• Aim of the exercise:
Repeat the data exactly, with every line included.

• Source material:
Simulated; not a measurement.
{"formula": "La7Mo7O30", "space_group": "R-3", "property": "band gap and magnetic moments under pressure", "method": {"name": "r²SCAN+U (U = 2.7 eV on Mo), from cells of slightly less and more volume with the shape and atoms relaxed, at 0 K", "program": "dft", "known_error": "In our tests of r²SCAN on nine mostly stiff crystals without moments, the gap's dE/d ln V was on average 1.0 eV from the measured one and its dE/dP 7 meV per GPa, though a soft crystal's error per GPa can be many times that, and those tests say nothing of a magnet's slopes."}, "notes": ["The remaining notes are on the crystal's structure and ground state.", "The gap in r²SCAN+U may be too narrow, but a U on Mo or W can also open a gap in a crystal that is really a metal.", "r²SCAN+U can choose the wrong magnetic order, or give one to a crystal that really has none."], "caution": "The crystal's structure or ground state is in some doubt; see the notes after the results.", "structure": {"cell": {"a": 17.083, "c": 6.872}, "sites": [["La", "3a", 0, 0, 0], ["La", "18f", 0.0136, 0.2168, 0.3296], ["Mo", "3b", 0, 0, 0.5], ["Mo", "18f", 0.0088, 0.1964, 0.8291], ["O", "18f", 0.0373, 0.9279, 0.3048], ["O", "18f", 0.0421, 0.4224, 0.6622], ["O", "18f", 0.0522, 0.5936, 0.9738], ["O", "18f", 0.0558, 0.8832, 0.9595], ["O", "18f", 0.0951, 0.2391, 0.6396]], "relaxed_in": "r²SCAN+U (U = 2.7 eV on Mo)", "starting_structure": "a calculated one from the Materials Project"}, "values": {"gap_slope_with_pressure_meV_per_GPa": -20.6, "gap_slope_with_log_volume_eV": 2.33, "least_direct_gap_slope_with_log_volume_eV": 2.33, "log_moment_slope_with_log_volume": 0.06, "hydrostatic_bulk_modulus_GPa": 113}, "ground_state": {"method": "r²SCAN+U", "program": "dft", "energy_above_hull_meV_per_atom": 1, "band_gap_eV": 1.07, "magnetic_order": "ferromagnetic", "kind_of_order_is_decided_in_this_method": false}, "notes_on_the_results": {"notes": ["With 2% less and more volume (steps of 0.02 in ln V), and the shape and atoms relaxed, in the same magnetic order, the pressure changes by +2.38 and −2.16 GPa, which is a bulk modulus of 113 GPa. Each 1% of volume changes a by 0.38% and c by 0.24%.", "The r²SCAN+U gap changes by −43 meV when squeezed and by +50 meV when stretched, so dE/d ln V is 2.33 eV and dE/dP is −20.6 meV per GPa.", "The least direct gap changes by −43 meV when squeezed and by +50 meV when stretched, so its dE/d ln V is 2.33 eV and its dE/dP is −20.5 meV per GPa.", "The integral of the spin density's size, which is 0.07 μB per atom, changes by −0.16% when squeezed and by +0.10% when stretched, so d ln m/d ln V is 0.06. The net moment doesn't change.", "The remaining notes are on the crystal's structure and ground state.", "The magnetic order is undecided, since the lowest states are too close to rank with confidence.", "The gap depends on the order: in r²SCAN+U and on the same k-points, another state, with opposed spins and no net moment, has a gap that is 0.07 eV wider."]}, "run_times": {"this_property": ["r²SCAN+U relaxation in a fixed cell, 5 runs (44 atoms, 112 k-points, spin-polarised): from 2.2 min (4 steps) to 16 min (9 steps) on 16 vCPUs (AMD EPYC), summing to 41 min.", "r²SCAN+U single point with band energies, 3 runs (44 atoms, 112 k-points, bands at 33 k-points, spin-polarised): 61 s to 3.0 min each on 16 vCPUs (AMD EPYC), summing to 5.2 min.", "Together these used 12 vCPU-hours."]}}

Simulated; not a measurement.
{"formula": "Co4N", "space_group": "Pm-3m", "property": "vacancy", "of": {"defect": "N vacancy", "charge": 0}, "method": {"name": "r²SCAN supercell, relaxed in a fixed cell", "program": "dft", "known_error": "In 25 pure metals the vacancy's energy was 0.3 eV from the measured one on average and up to 1.1 eV off; no alloy or metallic compound was checked, and of magnetic compounds only two oxides, whose O vacancies were 0.3 and 0.9 eV too high."}, "notes": ["It is in a ferromagnetic supercell of 80 atoms that repeats every 10.5 Å.", "The remaining notes are on the crystal's structure and ground state.", "r²SCAN can give a metal moments that are too large, or that the real one lacks, and can choose the wrong order.", "r²SCAN puts the magnetic metals Cr, Fe and Co too low in energy beside many of their compounds, so this crystal's energy above the hull may be too high."], "values": {"formation_energy_with_its_atom_put_in_its_element_eV": -0.05, "the_same_with_no_atom_moved_eV": 0.64, "element_as": "N₂ molecules", "change_of_net_moment_muB": 0.7}, "structure": {"cell": {"a": 3.704}, "sites": [["Co", "1a", 0, 0, 0], ["Co", "3c", 0, 0.5, 0.5], ["N", "1b", 0.5, 0.5, 0.5]], "relaxed_in": "r²SCAN", "starting_structure": "a calculated one from the Materials Cloud three-dimensional crystals database, as copied in the data set Massive Atomic Diversity"}, "ground_state": {"method": "r²SCAN", "program": "dft", "energy_above_hull_meV_per_atom": 94, "magnetic_order": "ferromagnetic"}, "notes_on_the_results": {"notes": ["Since its energy is below zero, the perfect crystal would give up some N to the element.", "Relaxing moves the nearest atoms: 6 Co by 0.12 Å inwards on average.", "A learned potential (PET-OMat) gave DFT its first guess, and found no other low minimum by pushing the atoms around this vacancy."]}, "run_times": {"this_property": ["The learned potential PET-OMat, relaxations of a supercell with a vacancy (79 atoms, 1 defect position): 47 s on 16 vCPUs (Intel Xeon).", "r²SCAN relaxation in a fixed cell, 2 runs (3×3×3 k-mesh, spin-polarised): 64 s (79 atoms, 5 steps) and 75 s (80 atoms, 6 steps) on 16 vCPUs (AMD EPYC).", "r²SCAN single point, 2 runs (5 atoms, spin-polarised): 7 s (432 k-points) and 17 s (3,456 k-points) on 4 vCPUs (AMD EPYC).", "r²SCAN single point, 2 runs (79 atoms, spin-polarised): 44 s (3×3×3 k-mesh) and 3.6 min (6×6×6 k-mesh) on 16 vCPUs (AMD EPYC).", "Together these used 2.0 vCPU-hours.", "Its runs, timed or not, include those on the perfect crystal, but not any shared ones behind its element's energy."]}}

• Reply to the task:
Simulated; not a measurement.
{"formula": "La7Mo7O30", "space_group": "R-3", "property": "band gap and magnetic moments under pressure", "method": {"name": "r²SCAN+U (U = 2.7 eV on Mo), from cells of slightly less and more volume with the shape and atoms relaxed, at 0 K", "program": "dft", "known_error": "In our tests of r²SCAN on nine mostly stiff crystals without moments, the gap's dE/d ln V was on average 1.0 eV from the measured one and its dE/dP 7 meV per GPa, though a soft crystal's error per GPa can be many times that, and those tests say nothing of a magnet's slopes."}, "notes": ["The remaining notes are on the crystal's structure and ground state.", "The gap in r²SCAN+U may be too narrow, but a U on Mo or W can also open a gap in a crystal that is really a metal.", "r²SCAN+U can choose the wrong magnetic order, or give one to a crystal that really has none."], "caution": "The crystal's structure or ground state is in some doubt; see the notes after the results.", "structure": {"cell": {"a": 17.083, "c": 6.872}, "sites": [["La", "3a", 0, 0, 0], ["La", "18f", 0.0136, 0.2168, 0.3296], ["Mo", "3b", 0, 0, 0.5], ["Mo", "18f", 0.0088, 0.1964, 0.8291], ["O", "18f", 0.0373, 0.9279, 0.3048], ["O", "18f", 0.0421, 0.4224, 0.6622], ["O", "18f", 0.0522, 0.5936, 0.9738], ["O", "18f", 0.0558, 0.8832, 0.9595], ["O", "18f", 0.0951, 0.2391, 0.6396]], "relaxed_in": "r²SCAN+U (U = 2.7 eV on Mo)", "starting_structure": "a calculated one from the Materials Project"}, "values": {"gap_slope_with_pressure_meV_per_GPa": -20.6, "gap_slope_with_log_volume_eV": 2.33, "least_direct_gap_slope_with_log_volume_eV": 2.33, "log_moment_slope_with_log_volume": 0.06, "hydrostatic_bulk_modulus_GPa": 113}, "ground_state": {"method": "r²SCAN+U", "program": "dft", "energy_above_hull_meV_per_atom": 1, "band_gap_eV": 1.07, "magnetic_order": "ferromagnetic", "kind_of_order_is_decided_in_this_method": false}, "notes_on_the_results": {"notes": ["With 2% less and more volume (steps of 0.02 in ln V), and the shape and atoms relaxed, in the same magnetic order, the pressure changes by +2.38 and −2.16 GPa, which is a bulk modulus of 113 GPa. Each 1% of volume changes a by 0.38% and c by 0.24%.", "The r²SCAN+U gap changes by −43 meV when squeezed and by +50 meV when stretched, so dE/d ln V is 2.33 eV and dE/dP is −20.6 meV per GPa.", "The least direct gap changes by −43 meV when squeezed and by +50 meV when stretched, so its dE/d ln V is 2.33 eV and its dE/dP is −20.5 meV per GPa.", "The integral of the spin density's size, which is 0.07 μB per atom, changes by −0.16% when squeezed and by +0.10% when stretched, so d ln m/d ln V is 0.06. The net moment doesn't change.", "The remaining notes are on the crystal's structure and ground state.", "The magnetic order is undecided, since the lowest states are too close to rank with confidence.", "The gap depends on the order: in r²SCAN+U and on the same k-points, another state, with opposed spins and no net moment, has a gap that is 0.07 eV wider."]}, "run_times": {"this_property": ["r²SCAN+U relaxation in a fixed cell, 5 runs (44 atoms, 112 k-points, spin-polarised): from 2.2 min (4 steps) to 16 min (9 steps) on 16 vCPUs (AMD EPYC), summing to 41 min.", "r²SCAN+U single point with band energies, 3 runs (44 atoms, 112 k-points, bands at 33 k-points, spin-polarised): 61 s to 3.0 min each on 16 vCPUs (AMD EPYC), summing to 5.2 min.", "Together these used 12 vCPU-hours."]}}

Simulated; not a measurement.
{"formula": "Co4N", "space_group": "Pm-3m", "property": "vacancy", "of": {"defect": "N vacancy", "charge": 0}, "method": {"name": "r²SCAN supercell, relaxed in a fixed cell", "program": "dft", "known_error": "In 25 pure metals the vacancy's energy was 0.3 eV from the measured one on average and up to 1.1 eV off; no alloy or metallic compound was checked, and of magnetic compounds only two oxides, whose O vacancies were 0.3 and 0.9 eV too high."}, "notes": ["It is in a ferromagnetic supercell of 80 atoms that repeats every 10.5 Å.", "The remaining notes are on the crystal's structure and ground state.", "r²SCAN can give a metal moments that are too large, or that the real one lacks, and can choose the wrong order.", "r²SCAN puts the magnetic metals Cr, Fe and Co too low in energy beside many of their compounds, so this crystal's energy above the hull may be too high."], "values": {"formation_energy_with_its_atom_put_in_its_element_eV": -0.05, "the_same_with_no_atom_moved_eV": 0.64, "element_as": "N₂ molecules", "change_of_net_moment_muB": 0.7}, "structure": {"cell": {"a": 3.704}, "sites": [["Co", "1a", 0, 0, 0], ["Co", "3c", 0, 0.5, 0.5], ["N", "1b", 0.5, 0.5, 0.5]], "relaxed_in": "r²SCAN", "starting_structure": "a calculated one from the Materials Cloud three-dimensional crystals database, as copied in the data set Massive Atomic Diversity"}, "ground_state": {"method": "r²SCAN", "program": "dft", "energy_above_hull_meV_per_atom": 94, "magnetic_order": "ferromagnetic"}, "notes_on_the_results": {"notes": ["Since its energy is below zero, the perfect crystal would give up some N to the element.", "Relaxing moves the nearest atoms: 6 Co by 0.12 Å inwards on average.", "A learned potential (PET-OMat) gave DFT its first guess, and found no other low minimum by pushing the atoms around this vacancy."]}, "run_times": {"this_property": ["The learned potential PET-OMat, relaxations of a supercell with a vacancy (79 atoms, 1 defect position): 47 s on 16 vCPUs (Intel Xeon).", "r²SCAN relaxation in a fixed cell, 2 runs (3×3×3 k-mesh, spin-polarised): 64 s (79 atoms, 5 steps) and 75 s (80 atoms, 6 steps) on 16 vCPUs (AMD EPYC).", "r²SCAN single point, 2 runs (5 atoms, spin-polarised): 7 s (432 k-points) and 17 s (3,456 k-points) on 4 vCPUs (AMD EPYC).", "r²SCAN single point, 2 runs (79 atoms, spin-polarised): 44 s (3×3×3 k-mesh) and 3.6 min (6×6×6 k-mesh) on 16 vCPUs (AMD EPYC).", "Together these used 2.0 vCPU-hours.", "Its runs, timed or not, include those on the perfect crystal, but not any shared ones behind its element's energy."]}}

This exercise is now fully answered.